Three US lawmakers on Tuesday introduced a bipartisan bill to ban popular social media app TikTok amid fears that the app could be used by China to spy on Americans and censure content.
The legislation, introduced by Republican Marco Rubio, his colleague Mike Gallagher and Democrat Raja Krishnamoorthi, aims to block all transactions from any social media company in or under the influence of China and Russia, Reuters reported.
It is time to ban Beijing-controlled TikTok for good, Rubio said in a statement, while pointing out that the Biden administration is yet to take a “single meaningful action to protect American users from the threat of TikToK”.
The bill comes as scrutiny of TikTok has grown in the US in recent weeks over its parent company ByteDance’s ability to safeguard data from the Chinese government, after a failed bid by the Trump administration to ban the video-sharing app.
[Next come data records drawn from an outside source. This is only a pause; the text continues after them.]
compound & space group & system & theory & remark & highest zone-center phonon [cm⁻¹] \\
\hline
WMo & Cmmm & - & LAK & without LO-TO splitting & 235 \\
Pb2SSe & R-3m & +0.5% biaxial strain in the (0001) plane & PBEsol & without LO-TO splitting & 187 \\
K$_{2}$TiTeO$_{6}$ & Amm2 & - & SevenNet-0 (machine-learned potential) & without LO-TO splitting & 683 \\
ZrSiC2 & P63mc & - & PBEsol & without LO-TO splitting & 820 \\
SrHfSb$_{2}$Te$_{2}$ & P4mm & - & PET-OMAD-S+D3(BJ) (machine-learned potential) & without LO-TO splitting & 164 \\
Sc2InAl2N5 & Immm & - & SevenNet-l3i5 (machine-learned potential) & without LO-TO splitting & 707 \\
GaInPSb & Pmm2 & - & PBE & without LO-TO splitting & 288 \\
ZnLa2P2Te & P-6m2 & -0.75% biaxial strain in the (0001) plane & PET-MAD-S 1.6 (machine-learned potential) & without LO-TO splitting & 421 \\
BaAgBi & P6$_{3}$/mmc & at 1 GPa & r2SCAN & without LO-TO splitting & 127 \\
TiAl & P-6m2 & at 8 GPa & AM05 & without LO-TO splitting & 384 \\
TiN & - & under biaxial strain of +3% in the (001) plane & PET-MAD-S 1.6 (machine-learned potential) & without LO-TO splitting & 558 \\
NbRu & P4/mmm & under uniaxial strain of +1% in the [110] direction, other dimensions fixed & SevenNet-0 (machine-learned potential) & without LO-TO splitting & 36 \\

In 2020, then President Donald Trump attempted to block new users from downloading TikTok and ban other transactions that would have effectively blocked the apps’ use but lost a series of court battles and the ban could not be imposed.
TikTok had previously said it doesn’t share information with the Chinese government and that a US-based security team decides who can access US user data from China. It reiterated the same on Tuesday and called it a “politically-motivated ban”.
“It is troubling that rather than encouraging the administration to conclude its national security review of TikTok, some members of Congress have decided to push for a politically-motivated ban that will do nothing to advance the national security of the United States,” a TikTok official was quoted as saying by Reuters.